◆ **Exercise**
Set all the entries down once more, with nothing altered.

Start of Data for review

Relaxed structures: ZnO

A uniaxial stress strained ZnO along [110]. Positive strain is tensile. The atoms and the rest of the lattice relaxed, so that the only stress is the imposed one.

ZnO (F-43m), relaxed in optB86b-vdW (VASP):
{"group": "F-43m", "cell": {"a": 4.589}, "sites": [["O", "4c", 0.25, 0.25, 0.25], ["Zn", "4a", 0, 0, 0]]}

ZnO (F-43m), -0.8% uniaxial strain along [110], relaxed in HSE06 (our DFT code):
{"group": "Imm2", "cell": {"a": 3.206, "b": 3.228, "c": 4.601}, "sites": [["O", "2b", 0, 0.5, 0.7508], ["Zn", "2a", 0, 0, 0.9992]]}

ZnO (F-43m), -0.8% uniaxial strain along [110], relaxed in PBEsol (Quantum ESPRESSO):
{"group": "Imm2", "cell": {"a": 3.192, "b": 3.214, "c": 4.582}, "sites": [["O", "2b", 0, 0.5, 0.7508], ["Zn", "2a", 0, 0, 0.9992]]}

ZnO (F-43m), -0.8% uniaxial strain along [110], relaxed in r2SCAN (our DFT code):
{"group": "Imm2", "cell": {"a": 3.194, "b": 3.216, "c": 4.585}, "sites": [["O", "2b", 0, 0.5, 0.7508], ["Zn", "2a", 0, 0, 0.9992]]}

ZnO (F-43m), -0.8% uniaxial strain along [110], relaxed in optB86b-vdW (VASP):
{"group": "Imm2", "cell": {"a": 3.219, "b": 3.241, "c": 4.621}, "sites": [["O", "2b", 0, 0.5, 0.7508], ["Zn", "2a", 0, 0, 0.9992]]}

ZnO (F-43m), -0.8% uniaxial strain along [110], relaxed in r2SCAN+rVV10 (VASP):
{"group": "Imm2", "cell": {"a": 3.191, "b": 3.215, "c": 4.579}, "sites": [["O", "2b", 0, 0.5, 0.751], ["Zn", "2a", 0, 0, 0.999]]}

ZnO (F-43m), -0.8% uniaxial strain along [110], relaxed in mBEEF (VASP):
{"group": "Imm2", "cell": {"a": 3.22, "b": 3.263, "c": 4.638}, "sites": [["O", "2b", 0, 0.5, 0.2466], ["Zn", "2a", 0, 0, 0.0034]]}

ZnO (F-43m), -0.8% uniaxial strain along [110], relaxed in LDA (CP2K):
{"group": "Imm2", "cell": {"a": 3.167, "b": 3.189, "c": 4.547}, "sites": [["O", "2b", 0, 0.5, 0.7508], ["Zn", "2a", 0, 0, 0.9992]]}

ZnO (F-43m), -1.6% uniaxial strain along [110], relaxed in HSE06 (our DFT code):
{"group": "Imm2", "cell": {"a": 3.18, "b": 3.225, "c": 4.63}, "sites": [["O", "2b", 0, 0.5, 0.7515], ["Zn", "2a", 0, 0, 0.9985]]}

ZnO (F-43m), -1.6% uniaxial strain along [110], relaxed in PBEsol (Quantum ESPRESSO):
{"group": "Imm2", "cell": {"a": 3.166, "b": 3.211, "c": 4.613}, "sites": [["O", "2b", 0, 0.5, 0.7517], ["Zn", "2a", 0, 0, 0.9983]]}

ZnO (F-43m), -1.6% uniaxial strain along [110], relaxed in r2SCAN (our DFT code):
{"group": "Imm2", "cell": {"a": 3.168, "b": 3.213, "c": 4.615}, "sites": [["O", "2b", 0, 0.5, 0.7516], ["Zn", "2a", 0, 0, 0.9984]]}

ZnO (F-43m), -1.6% uniaxial strain along [110], relaxed in optB86b-vdW (VASP):
{"group": "Imm2", "cell": {"a": 3.193, "b": 3.238, "c": 4.652}, "sites": [["O", "2b", 0, 0.5, 0.7516], ["Zn", "2a", 0, 0, 0.9984]]}

ZnO (F-43m), -1.6% uniaxial strain along [110], relaxed in r2SCAN+rVV10 (VASP):
{"group": "Imm2", "cell": {"a": 3.165, "b": 3.213, "c": 4.611}, "sites": [["O", "2b", 0, 0.5, 0.7519], ["Zn", "2a", 0, 0, 0.9981]]}

ZnO (F-43m), -1.6% uniaxial strain along [110], relaxed in mBEEF (VASP):
{"group": "Imm2", "cell": {"a": 3.194, "b": 3.267, "c": 4.654}, "sites": [["O", "2b", 0, 0.5, 0.2458], ["Zn", "2a", 0, 0, 0.0042]]}

ZnO (F-43m), -1.6% uniaxial strain along [110], relaxed in LDA (CP2K):
{"group": "Imm2", "cell": {"a": 3.141, "b": 3.186, "c": 4.578}, "sites": [["O", "2b", 0, 0.5, 0.7517], ["Zn", "2a", 0, 0, 0.9983]]}

ZnO (F-43m), -2.4% uniaxial strain along [110], relaxed in HSE06 (our DFT code):
{"group": "Imm2", "cell": {"a": 3.154, "b": 3.222, "c": 4.659}, "sites": [["O", "2b", 0, 0.5, 0.7523], ["Zn", "2a", 0, 0, 0.9977]]}

ZnO (F-43m), -2.4% uniaxial strain along [110], relaxed in optB86b-vdW (VASP):
{"group": "Imm2", "cell": {"a": 3.167, "b": 3.235, "c": 4.682}, "sites": [["O", "2b", 0, 0.5, 0.7524], ["Zn", "2a", 0, 0, 0.9976]]}

ZnO (F-43m), -2.4% uniaxial strain along [110], relaxed in r2SCAN+rVV10 (VASP):
{"group": "Imm2", "cell": {"a": 3.139, "b": 3.21, "c": 4.641}, "sites": [["O", "2b", 0, 0.5, 0.7528], ["Zn", "2a", 0, 0, 0.9972]]}

ZnO (F-43m), -2.4% uniaxial strain along [110], relaxed in mBEEF (VASP):
{"group": "Imm2", "cell": {"a": 3.168, "b": 3.269, "c": 4.668}, "sites": [["O", "2b", 0, 0.5, 0.2455], ["Zn", "2a", 0, 0, 0.0045]]}

ZnO (F-43m), -2.4% uniaxial strain along [110], relaxed in LDA (CP2K):
{"group": "Imm2", "cell": {"a": 3.116, "b": 3.184, "c": 4.607}, "sites": [["O", "2b", 0, 0.5, 0.7525], ["Zn", "2a", 0, 0, 0.9975]]}

ZnO (F-43m), -2.4% uniaxial strain along [110], other dimensions held, relaxed in HSE06 (our DFT code):
{"group": "Imm2", "cell": {"a": 3.154, "b": 3.232, "c": 4.57}, "sites": [["O", "2b", 0, 0.5, 0.2472], ["Zn", "2a", 0, 0, 0.0028]]}

ZnO (F-43m), -2.4% uniaxial strain along [110], other dimensions held, relaxed in optB86b-vdW (VASP):
{"group": "Imm2", "cell": {"a": 3.167, "b": 3.245, "c": 4.589}, "sites": [["O", "2b", 0, 0.5, 0.247], ["Zn", "2a", 0, 0, 0.003]]}

ZnO (F-43m), -2.4% uniaxial strain along [110], other dimensions held, relaxed in mBEEF (VASP):
{"group": "Imm2", "cell": {"a": 3.168, "b": 3.246, "c": 4.59}, "sites": [["O", "2b", 0, 0.5, 0.2467], ["Zn", "2a", 0, 0, 0.0033]]}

End of Data for review

◆ **Task solution**
Relaxed structures: ZnO

A uniaxial stress strained ZnO along [110]. Positive strain is tensile. The atoms and the rest of the lattice relaxed, so that the only stress is the imposed one.

ZnO (F-43m), relaxed in optB86b-vdW (VASP):
{"group": "F-43m", "cell": {"a": 4.589}, "sites": [["O", "4c", 0.25, 0.25, 0.25], ["Zn", "4a", 0, 0, 0]]}

ZnO (F-43m), -0.8% uniaxial strain along [110], relaxed in HSE06 (our DFT code):
{"group": "Imm2", "cell": {"a": 3.206, "b": 3.228, "c": 4.601}, "sites": [["O", "2b", 0, 0.5, 0.7508], ["Zn", "2a", 0, 0, 0.9992]]}

ZnO (F-43m), -0.8% uniaxial strain along [110], relaxed in PBEsol (Quantum ESPRESSO):
{"group": "Imm2", "cell": {"a": 3.192, "b": 3.214, "c": 4.582}, "sites": [["O", "2b", 0, 0.5, 0.7508], ["Zn", "2a", 0, 0, 0.9992]]}

ZnO (F-43m), -0.8% uniaxial strain along [110], relaxed in r2SCAN (our DFT code):
{"group": "Imm2", "cell": {"a": 3.194, "b": 3.216, "c": 4.585}, "sites": [["O", "2b", 0, 0.5, 0.7508], ["Zn", "2a", 0, 0, 0.9992]]}

ZnO (F-43m), -0.8% uniaxial strain along [110], relaxed in optB86b-vdW (VASP):
{"group": "Imm2", "cell": {"a": 3.219, "b": 3.241, "c": 4.621}, "sites": [["O", "2b", 0, 0.5, 0.7508], ["Zn", "2a", 0, 0, 0.9992]]}

ZnO (F-43m), -0.8% uniaxial strain along [110], relaxed in r2SCAN+rVV10 (VASP):
{"group": "Imm2", "cell": {"a": 3.191, "b": 3.215, "c": 4.579}, "sites": [["O", "2b", 0, 0.5, 0.751], ["Zn", "2a", 0, 0, 0.999]]}

ZnO (F-43m), -0.8% uniaxial strain along [110], relaxed in mBEEF (VASP):
{"group": "Imm2", "cell": {"a": 3.22, "b": 3.263, "c": 4.638}, "sites": [["O", "2b", 0, 0.5, 0.2466], ["Zn", "2a", 0, 0, 0.0034]]}

ZnO (F-43m), -0.8% uniaxial strain along [110], relaxed in LDA (CP2K):
{"group": "Imm2", "cell": {"a": 3.167, "b": 3.189, "c": 4.547}, "sites": [["O", "2b", 0, 0.5, 0.7508], ["Zn", "2a", 0, 0, 0.9992]]}

ZnO (F-43m), -1.6% uniaxial strain along [110], relaxed in HSE06 (our DFT code):
{"group": "Imm2", "cell": {"a": 3.18, "b": 3.225, "c": 4.63}, "sites": [["O", "2b", 0, 0.5, 0.7515], ["Zn", "2a", 0, 0, 0.9985]]}

ZnO (F-43m), -1.6% uniaxial strain along [110], relaxed in PBEsol (Quantum ESPRESSO):
{"group": "Imm2", "cell": {"a": 3.166, "b": 3.211, "c": 4.613}, "sites": [["O", "2b", 0, 0.5, 0.7517], ["Zn", "2a", 0, 0, 0.9983]]}

ZnO (F-43m), -1.6% uniaxial strain along [110], relaxed in r2SCAN (our DFT code):
{"group": "Imm2", "cell": {"a": 3.168, "b": 3.213, "c": 4.615}, "sites": [["O", "2b", 0, 0.5, 0.7516], ["Zn", "2a", 0, 0, 0.9984]]}

ZnO (F-43m), -1.6% uniaxial strain along [110], relaxed in optB86b-vdW (VASP):
{"group": "Imm2", "cell": {"a": 3.193, "b": 3.238, "c": 4.652}, "sites": [["O", "2b", 0, 0.5, 0.7516], ["Zn", "2a", 0, 0, 0.9984]]}

ZnO (F-43m), -1.6% uniaxial strain along [110], relaxed in r2SCAN+rVV10 (VASP):
{"group": "Imm2", "cell": {"a": 3.165, "b": 3.213, "c": 4.611}, "sites": [["O", "2b", 0, 0.5, 0.7519], ["Zn", "2a", 0, 0, 0.9981]]}

ZnO (F-43m), -1.6% uniaxial strain along [110], relaxed in mBEEF (VASP):
{"group": "Imm2", "cell": {"a": 3.194, "b": 3.267, "c": 4.654}, "sites": [["O", "2b", 0, 0.5, 0.2458], ["Zn", "2a", 0, 0, 0.0042]]}

ZnO (F-43m), -1.6% uniaxial strain along [110], relaxed in LDA (CP2K):
{"group": "Imm2", "cell": {"a": 3.141, "b": 3.186, "c": 4.578}, "sites": [["O", "2b", 0, 0.5, 0.7517], ["Zn", "2a", 0, 0, 0.9983]]}

ZnO (F-43m), -2.4% uniaxial strain along [110], relaxed in HSE06 (our DFT code):
{"group": "Imm2", "cell": {"a": 3.154, "b": 3.222, "c": 4.659}, "sites": [["O", "2b", 0, 0.5, 0.7523], ["Zn", "2a", 0, 0, 0.9977]]}

ZnO (F-43m), -2.4% uniaxial strain along [110], relaxed in optB86b-vdW (VASP):
{"group": "Imm2", "cell": {"a": 3.167, "b": 3.235, "c": 4.682}, "sites": [["O", "2b", 0, 0.5, 0.7524], ["Zn", "2a", 0, 0, 0.9976]]}

ZnO (F-43m), -2.4% uniaxial strain along [110], relaxed in r2SCAN+rVV10 (VASP):
{"group": "Imm2", "cell": {"a": 3.139, "b": 3.21, "c": 4.641}, "sites": [["O", "2b", 0, 0.5, 0.7528], ["Zn", "2a", 0, 0, 0.9972]]}

ZnO (F-43m), -2.4% uniaxial strain along [110], relaxed in mBEEF (VASP):
{"group": "Imm2", "cell": {"a": 3.168, "b": 3.269, "c": 4.668}, "sites": [["O", "2b", 0, 0.5, 0.2455], ["Zn", "2a", 0, 0, 0.0045]]}

ZnO (F-43m), -2.4% uniaxial strain along [110], relaxed in LDA (CP2K):
{"group": "Imm2", "cell": {"a": 3.116, "b": 3.184, "c": 4.607}, "sites": [["O", "2b", 0, 0.5, 0.7525], ["Zn", "2a", 0, 0, 0.9975]]}

ZnO (F-43m), -2.4% uniaxial strain along [110], other dimensions held, relaxed in HSE06 (our DFT code):
{"group": "Imm2", "cell": {"a": 3.154, "b": 3.232, "c": 4.57}, "sites": [["O", "2b", 0, 0.5, 0.2472], ["Zn", "2a", 0, 0, 0.0028]]}

ZnO (F-43m), -2.4% uniaxial strain along [110], other dimensions held, relaxed in optB86b-vdW (VASP):
{"group": "Imm2", "cell": {"a": 3.167, "b": 3.245, "c": 4.589}, "sites": [["O", "2b", 0, 0.5, 0.247], ["Zn", "2a", 0, 0, 0.003]]}

ZnO (F-43m), -2.4% uniaxial strain along [110], other dimensions held, relaxed in mBEEF (VASP):
{"group": "Imm2", "cell": {"a": 3.168, "b": 3.246, "c": 4.59}, "sites": [["O", "2b", 0, 0.5, 0.2467], ["Zn", "2a", 0, 0, 0.0033]]}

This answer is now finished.